According to the devotional on the Wesleyan Quadrilateral, in what year did Albert Outler first coin that phrase?

*** Opening of Source extract ***

Tuesday, March 19, 2019

A Little More Light - Part 1

Wednesday, March 20, 2019

Come now, and let us reason together, saith the Lord….  Isaiah 1:18a(KJV)

Albert Outler was a Methodist scholar who, in 1964 first coined the phrase Wesleyan Quadrilateral.  He understood John Wesley to have a system of understanding God through four connected sources available to humans, Scripture, Tradition, Reason, and Experience.  Of the Wesleyan tribe, the United Methodist Church is one descendant that still (in various degrees) holds to this theological approach, which is laid-out quite clearly in its book of faith and practice, The Discipline:
Wesley believed that the living core of the Christian faith was revealed in Scripture, illumined by tradition, vivified in personal experience, and confirmed by reason. Scripture [however] is primary, revealing the Word of God 'so far as it is necessary for our salvation.[iii]
For the next few days I’d like for us to talk about these as a means of doing theology…the human activity of thinking about God.  And, while Scripture is primary (supreme in Wesley’s words), we begin today with Reason.

*** Close of Source extract ***
*** Opening of Supplied material ***

First-principles data

Task: estimate the r2SCAN+rVV10 result for PbPoSe₃ in R3m, No. 160.
Answer: V/N 29.3 A^3/atom

Task: estimate the G₀W₀@r2SCAN result for Ba₃CaMg₅Bi₆ in P31m, No. 157 (start: r²SCAN).
Answer: smallest direct energy gap from single-shot GW with r²SCAN orbitals and eigenvalues 1.42 eV and difference between the direct and fundamental band gaps (G0W0 from r2SCAN) 0.00 eV

Q: What does r²SCAN give for MgNi3O6 in Cmmm?
A: The enthalpy of formation is -1.39 eV/atom.

Q: What does r2SCAN+rVV10 give for MoNOF7 in P1?
A: The V/N is 12.2 A^3/atom.

Task: estimate the r²SCAN result for Li₂WMo₃N₆ in P6₃/mcm, No. 193.
Answer: crystal density 8.39 g cm⁻³, cohesive energy 5.46 eV/atom and Fermi-level density of states 0.137 per eV per atom

Q: What does r²SCAN give for spinel cadmium aluminate?
A: The enthalpy of formation is -2.69 eV/atom.
In experiments on it, the formation enthalpy is -1917 kJ/mol, or -2.838 eV/atom (298 K, Kubaschewski's thermochemical tables).

Q: What does r²SCAN give for cubic diamond (carbon) (ISPIN = 1)?
A: The crystal density is 3.54 g cm⁻³ and the cohesive energy is 7.50 eV/atom.
When C (diamond, Fd-3m) is measured, the density is 3.52 g/cm³ (natural) and the cohesive energy is 7.42 eV per atom (Born-Haber cycle).

Task: estimate the r2SCAN+rVV10 result for the BaY₃(O₂)F₉(112̄0) surface in P6̄m2, No. 187 (remark: perhaps lowered by a distortion).
Answer: surface formation energy 0.84 J/m²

We ran LDA on Ti<sub>4</sub>CuGaN<sub>2</sub>(11-20) surface (#187) (7.4 Å film) (remark: doubtful: it includes the strain energy of another functional's geometry) and found that its surface energy is 2.37 J/m².
We ran r²SCAN+D3(BJ) on an isolated sheet of MgTe (#166) (2 layers) and found that its ionization energy is 6.02 eV.
We ran HSE06 on the (110) surface of Ta2VFe (P4/mmm) (8.7 Å film) and found that its density of states within about 0.2 eV of the Fermi level is 0.640 states/eV per atom, its spin polarisation near the Fermi level is -9.67 % and its largest spin moment on one atom is 2.275 μB.
We ran r²SCAN on Cl<sub>O</sub> in Ba<sub>2</sub>LaRhO<sub>6</sub> (#225) (1 in 18) and found that its substitution energy is 0.76 eV.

1. trigonal TiLi2N2 in P-3m1: DFT-r2SCAN shear modulus μ 127 GPa, tensile modulus 291 GPa
2. trigonal W2TeS3 in P3m1: r²SCAN+rVV10 ΔE_f -0.65 eV/atom
3. tetragonal PbCaTe2 in P4/mmm: the RPA on formation and cohesion (on r²SCAN's orbitals) RPA energy of formation ΔE_f -1.16 eV/atom, E_coh (RPA) 3.41 eV/atom
4. Mg2GaPN4 in Pmn21: DFT-HSE06 calculated direct band gap 4.09 eV, calculated fundamental gap including spin–orbit effects 4.09 eV
5. monoclinic CaSr5O6 in C2/m: DFT-r2SCAN shear modulus μ 62 GPa, tensile modulus 153 GPa
6. half-Heusler ScPdBi in F-43m: DFT-r2SCAN mass density 8.84 g/cm³, E_hull (compound itself excluded from the hull) -143 meV per atom, cohesive energy E_c 4.38 eV/atom
7. popovite (Cu5O10As2): r²SCAN+U+rVV10 maximum on-site magnetic moment 0.70 Bohr magnetons, spontaneous magnetization 0.00 T, energy by which FM order is favored over the best competing order -11.5 meV per magnetic atom
8. orthorhombic Ga2GeO5 in Pnnm: derived from DFT (r²SCAN) r²SCAN bandgap before the G₀W₀ correction 3.31 eV
9. triclinic Fe13Ge2 in P-1, (212) surface plane: DFT-PBEsol surface energy σ 2.48 J/m^2
10. tetragonal TaAs in I4_1md, (103) surface plane: DFT-r2SCAN surface energy σ 1.86 J/m^2
11. trigonal Bi2Mg2Sr in P-3m1: AFQMC on cohesion (against r²SCAN+rVV10) AFQMC correction to the cohesive energy -0.13 eV/atom
12. cubic Sc3SbTe3 in Pm-3m: DFT-r2SCAN ΔE_f -1.24 eV/atom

*** Close of Supplied material ***

**Answer section:** 1964